In Windows 8.1, is there a way ensure a process is not the first to get killed when running out of RAM?

I wrote a .NET 4.5 application that buffers colour, infrared, and depth data from a Kinect v2, performs some processing on it, and then dumps it to disk, in uncompressed form; the .NET application also starts ffmpeg as a subprocess and pipes colour data to it to be encoded as H.264.

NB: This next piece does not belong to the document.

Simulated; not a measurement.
{"formula": "Ba6N3I2Cl", "space_group": "P-3m1", "property": "effective masses", "method": {"name": "r²SCAN+rVV10 without spin–orbit coupling or phonons, as the bare bands' conductivity masses, averaged over each edge's carriers at 300 K", "program": "The DFT code and BoltzTraP2 26.3.1", "known_error": "In our tests against HSE06 with spin–orbit coupling, r²SCAN's mean masses were 8% off for the electrons of 12 semiconductors and 13% off for the holes of nine, which were mostly too light."}, "notes": ["A carrier's mass is the harmonic mean over directions.", "The distance to the next band is the least at one k-point, among the states within 0.1 eV of the edge.", "The remaining notes are on the crystal's structure and ground state.", "The gap in r²SCAN+rVV10 is typically 20 to 30% too narrow, by our tests."], "structure": {"cell": {"a": 4.145, "c": 24.129}, "sites": [["Ba", "2c", 0, 0, 0.2849], ["Ba", "2d", "1/3", "2/3", 0.0601], ["Ba", "2d", "1/3", "2/3", 0.5948], ["N", "1a", 0, 0, 0], ["N", "2d", "1/3", "2/3", 0.3452], ["I", "2d", "1/3", "2/3", 0.8275], ["Cl", "1b", 0, 0, 0.5]], "relaxed_in": "r²SCAN+rVV10", "starting_structure": "a calculated one, made by putting other elements into a structure from the Materials Project or the Crystallography Open Database and relaxing it with the learned potential PET-OMat"}, "values": {"electron_mass_mₑ": 0.66, "electron_masses_by_direction_mₑ": {"in the ab plane": 0.54, "along c": 1.2}, "electron_density_of_states_mass_mₑ": 1.4, "effective_density_of_conduction_states_at_300_K_per_cm3": 4.3e+19, "conduction_bottom_at": "M", "distance_to_the_next_conduction_band_eV": 0.08, "hole_mass_mₑ": 2.3, "hole_masses_by_direction_mₑ": {"in the ab plane": 1.8, "along c": 4.4}, "hole_density_of_states_mass_mₑ": 4.9, "effective_density_of_valence_states_at_300_K_per_cm3": 2.7e+20, "valence_top_at": "M", "distance_to_the_next_valence_band_eV": 0.01}, "ground_state": {"method": "r²SCAN+rVV10", "program": "dft", "energy_above_hull_meV_per_atom": 2, "magnetic_order": "none"}, "run_times": {"this_property": ["r²SCAN+rVV10 single point with band energies (12 atoms, 36 k-points, bands at 28 k-points): 23 s on 4 vCPUs (Intel Xeon).", "r²SCAN+rVV10 single point with band energies, 4 runs (12 atoms, 36 k-points): from 6 s (bands at 103 k-points) to 19 s (bands at 320 k-points) on 16 vCPUs (AMD EPYC), summing to 52 s.", "BoltzTraP2, band interpolation and Boltzmann transport (12 atoms, 12 bands, 249 irreducible k-points): 6 s on 4 vCPUs (Intel Xeon).", "Together these used 16 vCPU-minutes."]}}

Because I'm not using an SSD, the video data arrives quicker than I can write to disk. But that's ok, it's acceptable for me to discard video frames when I'm low on RAM. My only requirement is that whatever I keep be mostly contiguous 8- to 10-second chunks of video. So I have added some logic in my .NET 4.5 application to start discarding video frames when I don't have enough RAM to buffer contiguous 8 to 10 seconds of video (roughly 1.5 to 2 GB).

And, to prevent page thrashing, I have completely disabled paging files. This leaves me with a total of 16 GB physical RAM.

My problem is that even with that mechanism in place, sometimes my .NET application or the ffmpeg subprocess still get killed when Windows 8.1 freaks out about low RAM, because obviously my application is using the most RAM when it has a huge backlog of video data to write to disk. Is there a way to tell Windows that my processes are more important than others so that Windows would start killing other less important processes first?


Windows doesn't kill processes when all of the RAM is used. What actually happens is that processes fail to allocate memory and crash.

This is happening because all of your physical memory is in use and because the pagefile is disabled, the memory manager no longer has the ability to write pages that are not being used. This keeps your physical RAM full and when your process, or anything else running at the time, tries to allocate a page, it fails. Some applications crash.

This presentation from Technet explains: http://channel9.msdn.com/Events/TechEd/NorthAmerica/2011/WCL405

The pagefile is keeping applications from crashing when you utilize all of your memory by acting as a backstop for the over commitment.

Virtual memory is pretty much the foundation of how modern operating systems allocate resources, so it's all about having things in RAM that are in use, and moving stuff in and out from disk.

There are really only two answers:

  1. Re-enable the pagefile and increase the RAM on your computer to reduce disk thrashing.
  2. Reduce the memory requirements of your application.

The bottom line is that RAM is just another level of cache, and all of the stuff about virtual memory, pagefiles, memory mapped files, and all that basically comes down to this: if you're running out of memory, you need to add more.